Without these undersea cable networks, the global internet that interconnects continents and erases distance would not exist. With the massive rise in annual demand for bandwidth, what does the future hold? Recent revolutionary technology has added new capacity to transoceanic corridors, extended the life of existing cable assets, and helped to create new business models.

Modern day pressures

The world was a simpler place when we were limited to sending messages of just a few words per minute.

Today, high bandwidth services, such as HD video, network virtualization, and cloud computing - services that businesses and consumers depend on are placing greater extra pressure on networks, and cables. Networks need to be able to scale and adjust in real-time in response to surging and often unpredictable traffic demands to satisfy the vast and ever-growing data appetite of the online world.

So, the emphasis is on smart networks that can process and prioritise, react and adapt to changing requirements as bandwidth demands evolve. At the heart of achieving this is near real-time data, which feeds into network algorithms to help providers gain greater visibility and programmability to cope with exploding bandwidth needs. This network intelligence is every bit as vital in submarine cables as it would be within a data centre or corporate networking environment.
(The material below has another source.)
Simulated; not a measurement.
{"formula": "Ba2SrTeO6", "space_group": "R-3", "property": "point defect", "of": {"defect": "O vacancy"}, "method": {"name": "r²SCAN supercell at one k-point, searched from several starting structures in PBEsol, corrected for its size, and set against HSE06's band edges", "program": "VASP 6.6.1, with our DFT code for the band edges and the permittivity, and pydefect 0.10.1 for the correction", "known_error": "Seven anion vacancies' levels were 0.6 eV from measured ones on average; formation energies were 0.5 eV off for Schottky and Frenkel pairs, nearly all in halides, and a like calculation of neutral oxygen vacancies was 0.8 eV off."}, "notes": ["Charges from +2 to 0 were calculated, in a supercell of 60 atoms whose images lie 10.4 Å apart. There, at one mean-value k-point, away from Γ, VASP relaxed six defect structures with PBEsol, and then, with r²SCAN, the best at each charge that the defect held. A relaxation stops, often at its first step in the second functional, once it is predicted to gain under 4 meV more in the first or 8 meV in the second, and that gain is counted. One that runs out of steps may have up to 50 meV left. The size correction (after Kumagai and Oba) uses a static permittivity of 15.0 to 19.5 by axis.", "The remaining notes are on the crystal's structure and ground state.", "The gap in r²SCAN is typically 20 to 30% too narrow, by our tests."], "caution": "Some of these results are doubtful; see the notes after them.", "structure": {"cell": {"a": 6.113, "c": 14.745}, "sites": [["Ba", "6c", 0, 0, 0.2516], ["Sr", "3a", 0, 0, 0], ["Te", "3b", 0, 0, 0.5], ["O", "18f", 0.0399, 0.4721, 0.2422]], "relaxed_in": "r²SCAN", "starting_structure": "a calculated one from the Materials Project"}, "values": {"host_band_gap_eV": 5.28, "stable_charges": [2, 0], "further_charges_may_be_stable": true, "transition_levels": [{"charges": "+2/0", "above_valence_band_eV": 2.54, "below_conduction_band_eV": 2.74}], "formation_energy_with_fermi_level_at_valence_band_top_eV": {"+2": -3.41, "+1": -0.86, "0": 1.67}, "formation_energy_with_fermi_level_in_mid_gap_eV": 1.67, "growth_for_these_energies": {"favours_the_defect": "most", "chemical_potentials_from_elements_at_0_K_eV": {"O": -2.43}, "in_equilibrium_with": ["solid SrO from the Materials Project", "solid Ba₂OTe from the Materials Project"]}, "opposite_growth": {"chemical_potentials_from_elements_at_0_K_eV": {"O": -1.1}, "in_equilibrium_with": ["O₂ gas at 1000 K and 1 bar"], "adds_to_formation_energy_eV": 1.33}, "capture_of_a_carrier": {"charge_before": 2, "captures": "electron", "zero_phonon_line_eV": 2.74, "relaxation_energy_eV": 2.04, "mean_phonon_energy_meV": 43, "huang_rhys_factor": 47.4, "classical_barrier_to_nonradiative_capture_eV": 0.06, "emission_peak_if_radiative_eV": null, "emission_width_at_300_K_eV": null}}, "ground_state": {"method": "r²SCAN", "program": "our DFT code", "energy_above_hull_meV_per_atom": 0, "magnetic_order": "none"}, "notes_on_the_results": {"notes": ["Aligned by the mean electrostatic potential, HSE06's valence-band top lies 0.80 eV below r²SCAN's, and its conduction-band bottom 0.24 eV above r²SCAN's, whose gap is 4.24 eV with the supercell's settings. These values leave out spin–orbit coupling, which hardly changes the ground state's gap. Unless it is said below, a deep level stays put while those edges move, so its depth changes by that edge's shift.", "The level (+2/0) takes more than one electron at once, but there the charge +1 lies 0.01 eV higher, so near that a negative U isn't shown.", "At a charge of +2, its nearest Te (at first 1.93 Å away) moves about 0.05 Å outwards. At a charge of 0, its nearest Te (at first 1.93 Å away) moves about 0.2 Å inwards.", "At a charge of +2 the defect can capture an electron from the conduction-band bottom, which frees 2.74 eV. The atoms then move, by 8.2 amu^½ Å in mass-weighted distance, and give 2.04 eV to phonons, so the emission peaks at 0.70 eV. Of that relaxation, 0.44 eV is the correction for the cell's size, mostly for the ions' polarisation beyond it. The motion and its forces are only those within the cell. By the forces that set off that motion, the phonons' mean energy is 43 meV, and so the Huang–Rhys factor is 47. That makes the band 0.70 eV wide at half its height in the cold, and 0.85 eV at 300 K. The two states' parabolas cross 0.06 eV up, which is the classical barrier to capture without light. Any error in HSE06's gap passes into these energies. This capture is at the level (+2/+1), 2.54 eV above the valence-band top and 2.74 eV below the conduction-band bottom. That isn't among the levels above, since the state at a charge of +1 misses being stable by 0.01 eV where it comes nearest. In that state, with one unpaired electron and 92% of the atoms' spin on one Te and four O, its nearest Te (at first 1.93 Å away) moves about 0.05 Å inwards. Stiff modes rule the phonons' mean energy, so the Huang–Rhys factor is a lower bound. By these energies so much of what the capture frees goes to phonons that it would hardly give light, so its peak and width are only for information. The electron is taken from its band's edge, though by this method it first traps itself in this crystal, by 0.79 eV, which would lower the zero-phonon line by as much. In our tests in GaN, this method's emission peaks were 0.15 to 0.9 eV too low.", "No run was made at a negative charge, since the search stops where PBEsol shows no level of the defect's own for more electrons, so such a state isn't ruled out.", "O₂ is taken as no richer than at 1000 K and 1 bar, and all else is at 0 K. With the Fermi level less than 1.70 eV above the valence-band top its energy is below zero, so it would form until it had pushed the Fermi level back.", "HSE06 often makes so wide a gap too narrow, by a few tenths of an eV or, in the widest, by over 2 eV, so levels may lie further from one edge or both than is given, and one just inside the true gap may be missed. The edges' error also passes into the formation energies of charged states, and of those with a shallow or localised carrier."]}, "run_times": {"this_property": ["Our DFT code, r²SCAN single point (10 atoms, 4×4×4 k-mesh): 6 s on 4 vCPUs (AMD EPYC).", "Our DFT code, HSE06 single point with band energies (10 atoms, 3×3×3 k-mesh, bands at 4 k-points): 30 s on 16 vCPUs (AMD EPYC).", "Our DFT code, r²SCAN single point with band energies (10 atoms, 5×5×5 k-mesh, bands at 4 k-points): 7 s on 4 vCPUs (AMD EPYC).", "Our DFT code, r²SCAN DFPT Γ-point phonons, permittivity and Born charges with their ground state (10 atoms, 4×4×4 k-mesh, further k-points of its own for the field's response): 24 s on 16 vCPUs (AMD EPYC).", "pydefect, finite-size charge corrections, 8 runs: 2 to 3 s each on 4 vCPUs (AMD EPYC), summing to 23 s.", "Its runs, timed or not, include those on the perfect crystal, and any on an element, but not those behind its hull of competing phases."]}}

The future of submarine cable development

Just a few decades ago, approximately half of all internet-related data was being carried by satellite networks. Now, upwards of 99% of all inter-continental traffic is sent over submarine cable networks. The reason for this is simply a need for capacity and low latency. Satellite networks simply cannot scale to the information-carrying capacity and associated cost points. The preference for cable over satellite means there must be increased investment both in cables and their underlying technology.

Middle East connects the world

Multiple international cable systems interconnect Asia, Africa and Europe via the Middle East making the region an important geographical location in the global economy. For example, Saudi Telecom (STC), the largest telecoms services provider in the MENA region, deployed a resilient, next-generation network to connect Saudi Arabia and France.   Meanwhile, Telecom Egypt is providing international connectivity between the Mediterranean and Asia via its submarine network.
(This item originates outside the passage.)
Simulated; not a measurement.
{"formula": "Ag3Ga2", "space_group": "Pnma", "property": "optical response and colour of a metal", "method": {"name": "r²SCAN", "program": "dft", "known_error": "In our tests on 21 metals, its reflectance near 633 nm missed the measured one by 4 percentage points in the median, but by 19 to 28 in copper, TiN and AuAl₂, and in an earlier test by 38 in VN."}, "notes": ["The spectrum is that of independent particles, without local fields or spin–orbit coupling. The free electrons' damping isn't calculated, but taken as 0.1 eV. The transitions between bands are smeared by 0.1 eV, and their lifetimes, which would smooth peaks and dips, are left out.", "A reflectance is a flat surface's at normal incidence, and the colour is that of its mirror reflection in daylight. They and ε are means over polarisations. The film is free-standing and has that mean ε, and the sunlight is AM1.5G. The sphere is far smaller than the wavelength, and a value for a range is a mean over photon energy.", "r²SCAN puts the filled d bands of Ag too high, so any transitions from them begin too low, in a true metal by some tenths of an eV.", "The lowest plasmon is taken as the first energy at which ε₁ rises through zero with an ε₂ under 2, or under 5 if that zero is sharp. The strongest peak of energy loss can lie far higher. Over 8 eV ε₁ often grazes zero, so the plasmon can be many eV wide, and another zero could have counted. Its energy hasn't been tested against measurement."], "caution": "The crystal's structure or ground state is in some doubt; see the notes after the results.", "values": {"unscreened_plasma_energy_of_free_electrons_eV": 5.65, "least_unscreened_plasma_energy_over_polarisations_eV": 4.81, "polarisation_of_plasmon_and_onset": "along b", "lowest_plasmon_eV": 9.84, "interband_onset_eV": null, "reflectance_percent": {"450 nm": 79, "550 nm": 78, "633 nm": 82, "650 nm": 82}, "permittivity_at_633_nm": {"ε1": -27, "ε2": 18}, "interband_ε2": {"0.5 eV": 133, "0.75 eV": 71, "1 eV": 64, "1.25 eV": 57, "1.5 eV": 37, "2 eV": 16, "3 eV": 6.3, "5 eV": 3.6}, "plasmonic_quality_−ε1/ε2_at_633_nm": 1.5, "colour_CIELAB": {"L*": 91, "a*": 2, "b*": 1, "C*": 2}, "sunlight_absorbed_by_an_opaque_piece_percent": 20, "daylight_through_a_10_nm_film_percent": 20, "width_of_hyperbolic_range_eV": 0.0, "absorption_of_a_small_sphere_in_water_um2_per_um3": {"400 to 700 nm": 11, "700 to 1350 nm": 2.0}, "mean_interband_ε2_from_800_to_2500_nm": 66}, "structure": {"cell": {"a": 10.903, "b": 2.856, "c": 11.307}, "sites": [["Ag", "4c", 0.0317, 0.25, 0.1085], ["Ag", "4c", 0.1791, 0.25, 0.7711], ["Ag", "4c", 0.4034, 0.25, 0.0619], ["Ga", "4c", 0.2892, 0.25, 0.4807], ["Ga", "4c", 0.4227, 0.25, 0.8108]], "relaxed_in": "r²SCAN", "starting_structure": "a calculated one from the Alexandria database"}, "ground_state": {"method": "r²SCAN", "program": "dft", "energy_above_hull_meV_per_atom": 75, "magnetic_order": "none"}, "notes_on_the_results": {"notes": ["The free electrons' plasma energy is 5.65 eV (5.5 along a, 6.5 along b and 4.8 along c). The plasmon is given for light polarised along b, where the crystal conducts best. With the transitions between bands, the lowest plasmon lies at 9.84 eV, where that polarisation's ε₁ rises through zero and ε₂, with the free electrons' part, is 1.6.", "For light polarised along b, the ε₂ of the transitions between bands is already over 1 at 0.3 eV, the lowest energy that is looked at, so no onset is given. A clear window, in which it stays under 1 just above the plasmon, is looked for only where the plasmon lies under 5 eV.", "At 633 nm, depending on the polarisation, it reflects 83% along a, 83% along b and 80% along c, a contrast of 3 points.", "The absorption of a small sphere of it in water has no strong, clear peak between 0.5 and 5 eV, but rises to 139 μm² per μm³ by 5 eV. The sphere's plasmon needs ε₁ near −3.5 and a small ε₂.", "From 0.92 eV to 1.04 eV, ε₁ is negative for one polarisation and positive for another. But to count as hyperbolic it has to be larger in size than ε₂ in both, and no such range is 0.05 eV wide. Within that stretch it comes nearest at 0.96 eV, where ε is −51 + 71i along a, −55 + 59i along b and 3.9 + 70i along c.", "The remaining notes are on the crystal's structure and ground state.", "The crystal's relaxation moved far from the starting structure.", "Started from a learned potential's guess instead, DFT relaxes the crystal into another form, with space group Pnma and 17.34 Å³ per atom, which is 30 meV per atom lower, and which the energy above the hull doesn't count."]}, "run_times": {"this_property": ["r²SCAN single point with independent-particle optics (20 atoms, 180 k-points, 90-point k-mesh for the optics, 273 bands, k·p interpolation between the k-points): 1.7 min on 16 vCPUs (Intel Xeon)."]}}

The Gulf and Middle East region has also become an area of interest to content providers, which should result in us seeing additional investments for network upgrades and new cable routes to further increase capacity, and – more importantly – making the business of international communications more stable, more agile, and better able to support continued demand from businesses and consumers.
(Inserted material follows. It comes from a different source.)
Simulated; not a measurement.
{"formula": "K3DyOs2O9", "space_group": "P-3m1", "property": "electric field gradients and quadrupole couplings", "method": {"name": "r²SCAN", "program": "our DFT code", "known_error": "In our tests on 74 crystals, none a known magnet or with a U, 83 quadrupole couplings lay typically 10% from the measured ones, but small ones can be far off, and in four salts with nearly degenerate d orbitals Fe's Mössbauer splittings were mostly 1.6 to 3 times too large."}, "notes": ["The gradients are for atoms at rest. Vzz is the tensor's principal value of largest size. A coupling is the size of eQVzz/h, for the isotope's tabulated quadrupole moment Q (Stone, IAEA, INDC(NDS)-0833, 2021). A site's number counts its element's sites in the structure's order. The gradients are calculated with harder PAW data than usual, which can change the gradients at elements other than Os by about a tenth.", "Spin–orbit coupling is left out, which can move the gradients at and beside Os. In our tests it moved some heavy elements' by next to nothing, and Bi's in Bi₂Se₃ by over half.", "The gradients are those of the magnetic state, whose order, uneven filling of the orbitals or slight distortion can give a site a gradient or an asymmetry that the structure's symmetry forbids. Where it makes a site's atoms differ, the largest is given. An NQR line leaves out the hyperfine field of that order, which would split it.", "In our tests on five metals of lanthanides with 4f in the core, each relaxed in both codes, our DFT code's and VASP's gradients at atoms other than the lanthanide and Pt differed by up to a quarter, and small ones and their asymmetries by more.", "Any hyperfine field from the 4f moments of Dy is left out.", "The remaining notes are on the crystal's structure and ground state.", "Dy is calculated as trivalent, with its 4f electrons held in the core, so their moment and levels are left out. Its PAW file is pslibrary's, regenerated with an added f projector that was set by agreement with VASP.", "Without a U, r²SCAN can turn an insulating oxide or halide with moments into a metal.", "The ground state's values with spin–orbit coupling are our DFT code's without it, plus the changes that VASP finds in r²SCAN, since our DFT code can't add it with our PAW files that hold 4f electrons in the core.", "r²SCAN can give a metal moments that are too large, or that the real one lacks, and can choose the wrong order."], "caution": "Some of these results are doubtful; see the notes after them.", "structure": {"cell": {"a": 5.669, "c": 7.033}, "sites": [["K", "1a", 0, 0, 0], ["K", "2d", "1/3", "2/3", 0.3355], ["Dy", "1b", 0, 0, 0.5], ["Os", "2d", "1/3", "2/3", 0.8467], ["O", "3e", 0.5, 0, 0], ["O", "6i", 0.1789, 0.8211, 0.6918]], "relaxed_in": "r²SCAN", "starting_structure": "a calculated one from the Alexandria database"}, "values": {"sites": {"K1": {"Vzz_1e21_V_per_m2": -0.66, "asymmetry": 0.0, "isotope": "39K", "quadrupole_coupling_size_MHz": 0.962, "highest_NQR_line_MHz": 0.481}, "K2": {"Vzz_1e21_V_per_m2": 0.38, "asymmetry": 0.0, "isotope": "39K", "quadrupole_coupling_size_MHz": 0.55, "highest_NQR_line_MHz": 0.275}, "Dy": {"Vzz_1e21_V_per_m2": null}, "O1": {"Vzz_1e21_V_per_m2": 6.3, "asymmetry": 0.04, "isotope": "17O", "quadrupole_coupling_size_MHz": 3.9, "highest_NQR_line_MHz": 1.17}, "O2": {"Vzz_1e21_V_per_m2": 6.05, "asymmetry": 0.0, "isotope": "17O", "quadrupole_coupling_size_MHz": 3.74, "highest_NQR_line_MHz": 1.12}}}, "ground_state": {"method": "r²SCAN", "program": "our DFT code", "energy_above_hull_meV_per_atom": 0, "magnetic_order_without_4f_moments": "antiferromagnetic", "kind_of_order_is_decided_in_this_method": false}, "notes_on_the_results": {"notes": ["In 10²¹ V/m², Vzz comes out as −8.59 (asymmetry 0.00) at Dy. That isn't given as a value, since the 4f electrons are frozen as a round shell, which leaves out their own gradient.", "At Os, a coarser mesh of k-points changes the gradient by 22%.", "By Löwdin's projections, Os's d orbitals hold 5.69 electrons, and dxy + dx²−y² − (dxz + dyz)/2 − dz² is −0.03, with z along the axis of Vzz. These counts move charge from anions to cations, so they compare only between sites with like neighbours, and to about 0.03 electron. A positive imbalance makes Vzz more positive, but uneven p orbitals, which aren't counted, often outweigh it.", "At K1, K2, O1 and O2, a coarser mesh of k-points may change the gradient by up to a quarter, or by 0.04 × 10²¹ V/m² where it is small.", "The remaining notes are on the crystal's structure and ground state.", "The magnetic order is undecided, since the lowest states are too close to rank with confidence."]}, "run_times": {"this_property": ["Our DFT code, r²SCAN single point with electric field gradients, 2 runs (30 atoms, spin-polarised, 800 eV cutoff): 39 s (144 k-points) and 44 s (243 k-points) on 16 vCPUs (AMD EPYC).", "Our DFT code, r²SCAN single point (30 atoms, 243 k-points, spin-polarised): 22 s on 16 vCPUs (AMD EPYC).", "Together these used 28 vCPU-minutes."]}}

As for the underlying technologies, through research and innovation, we are able to get more out of existing cables which, when combined with new projects, helps operators prepare for future subsea traffic growth. For example, next generation optical chipsets will deliver an improved combination of scale, automation, capacity, and intelligence, all of which are the foundations for the creation of more autonomous networks.

A self-managing network with the intelligence and programmability to monitor, control and respond in real-time to meet user demands, could mean as much as double the current channel capacity as well as significantly reduced cost per bit charges. This network would also be able to match capacity to system margin across a broad range of applications, as well as facilitate further data collection across the network, turning the vast amount of available data in the network into actionable insights.

Lower cost, higher-capacity, and more reliable submarine network-facilitated connections are going to become standard, allowing information to be shared more swiftly and comprehensively, making the world more connected than ever.